Just in the past month, I’ve spoken with several people who’ve been hurt very deeply by others who claim the name of Jesus Christ. I understand it, because I’ve been there myself. When you’re in a situation like that, it’s easy to want to act in the flesh because of the emotions and disappointment keeping you up at night. However, slashing people’s tires or pushing them into wet concrete won’t change them for the better, and it will likely land you in jail. So how are you supposed to deal with hurt from our brothers and sisters in Christ? Here are some things I’ve learned from experience that have helped me. I hope they’ll help you.
1. Check yourself.
Did you play a role in the situation that caused you to get hurt after your own actions backfired? Have you done something wrong? If so, make it right. If not, after you finish looking at yourself in the mirror without having to turn away, lie down and try to get a good night’s sleep. Then proceed to #2.
2. Remember that imperfect people make up the Church, so we can’t always expect a smooth ride.
We all know what happened to Jesus. It wasn’t only people outside of the faith who hurt him, but inside, and he said since they treated him like that, we shouldn’t expect anything different. Now, this doesn’t make the pain any easier to bear, but it does put things into perspective. Exercising grace keeps us sane, but it does not justify bad behavior in the Church, which brings me to my next point.
3. We, as Christians, are called to treat each other right.
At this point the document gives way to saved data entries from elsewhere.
First-principles data

1. surface step Ir(C2H5)F5* + H* → IrF5* + C2H6* on the (111) face of iridium: rev-vdW-DF2 (remark: this method missed its lab check; the saddle is only one stage's, and another may be higher; DFT didn't follow the whole path; further bonds break past the saddle) activation barrier from reactants adsorbed at infinite separation 1.08 eV
2. the reaction Ru(Me-amd)2* + H* → Ru(Me-amd)* + HMe-amd* on Ru(0001), HMe-amd: N,N'-dimethylacetamidine, Me-amd: N,N'-dimethylacetamidinate: r²SCAN+rVV10//rev-vdW-DF2 (remark: the same calculation in rev-vdW-DF2 missed its lab check; the path may rise further; a much lower path may exist; only an estimate, as no saddle converged) activation barrier from reactants adsorbed at infinite separation 1.37 eV
3. reaction Mo(acac)* + H* → Mo* + Hacac* on Mo(321), Hacac: acetylacetone (enol), acac: acetylacetonate: r²SCAN+rVV10//rev-vdW-DF2 (remark: the same calculation in rev-vdW-DF2 missed its lab check; a much lower path may exist; only an estimate, as no saddle converged) activation barrier from reactants adsorbed at infinite separation 2.88 eV
4. reaction Ti(CH3CH(CH3)O)4(NH)* + H* → Ti(CH3CH(CH3)O)3(NH)* + CH3CH(CH3)OH* on N/Ti-terminated TiN(100): optB88-vdW//rev-vdW-DF2 (remark: the same calculation in rev-vdW-DF2 missed its lab check; the saddle is only one stage's, and another may be higher; DFT didn't follow the whole path) activation barrier from reactants adsorbed at infinite separation 0.95 eV
5. the reaction Al(N(CH3)2)3* + Ni(tmeda)Cl2* → Al(N(CH3)2)3Cl* + Ni(tmeda)Cl* on Al/Ni-terminated NiAl(110), tmeda: tetramethylethylenediamine: r²SCAN+rVV10//rev-vdW-DF2 (remark: the same calculation in rev-vdW-DF2 missed its lab check; only an estimate, as no saddle converged) activation barrier from reactants adsorbed at infinite separation 0.77 eV
6. surface step Ni(C2H5)Cl* + H* → NiCl* + C2H6* on the (111) face of nickel: RPBE//rev-vdW-DF2 (remark: the saddle is only one stage's, and another may be higher; DFT didn't follow the whole path) activation barrier from reactants adsorbed at infinite separation 0.28 eV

This is why it hurts so badly when a believer hurts a fellow believer; we should know and do better. Paul tells the church of Galatia to “do good to all people, especially to those who belong to the family of believers.” Jesus himself said in John 13:35 that people will know we follow him by our love for one another. There are no excuses. If you call yourself a Christian, the purpose of your life is to represent Christ through love. If you’re dealing with someone who consistently treats people like garbage, maybe they’re the fakes that the Bible warns us to watch out for. People will always show you who they really are, and when they do, take their word for it. If it looks like a duck, and it quacks like a duck…
4. Don’t become like what has hurt you.
If your offender ends up on top, you may be tempted to adopt their practices in hopes of not being victimized again. The pastor of the church I used to attend once said while speaking on a similar topic that “Christians will shank you with a Bible in the name of Jesus.” I couldn’t disagree. When you’re hurt, remember what it feels like to be on the receiving end of your situation and rise above the urge to be like your offender. If you’re left with a gaping wound, wrap it in some gauze and…
It’s not easy, but it’s necessary because:
a. If you don’t forgive, God won’t forgive you (Matt. 6:15).
b. Bitterness will eat you alive. Forgive so that you will be healed of the pain of the offense.
c. Forgiveness releases the offender of having power in your life. It helps you, over time, to let go of the hurt the situation caused.
6. Try to make things right.
Reconciliation is a cornerstone of our faith. If you don’t tell people they’ve hurt you, they may not know. Some people, however, are hard-headed and won’t care one way or the other. They may even justify their actions and tell you to man up. We don’t know how they’ll respond, so, in love, we need to let them know that their behavior is unacceptable. What they do with the information is out of our hands.
7. Recognize that this could be the best thing that ever happened to you.
The people who’ve told me about these Church hurts lately are in position for big changes to take place in their lives. Without the hurt, they may not have been prompted to move on. They may have stayed where they were and missed out on something great that wouldn’t have happened had the situation never occurred. Instead of being mad at the people who hurt you, it may be appropriate to send them a thank-you note.
In extreme situations, I’ve seen some people turn away from God because of what people have done to them. In those cases, they didn’t worship God to begin with; they worshiped the people who represented God to them. Be careful not to fall into that trap.
Finally, for those of you who aren’t believers in Christ because of how his followers often treat each other, I encourage you to not write off the Father because of what you see his knuckleheaded kids doing many times. We have a lot of work to do, and we will until we don’t live on this planet anymore.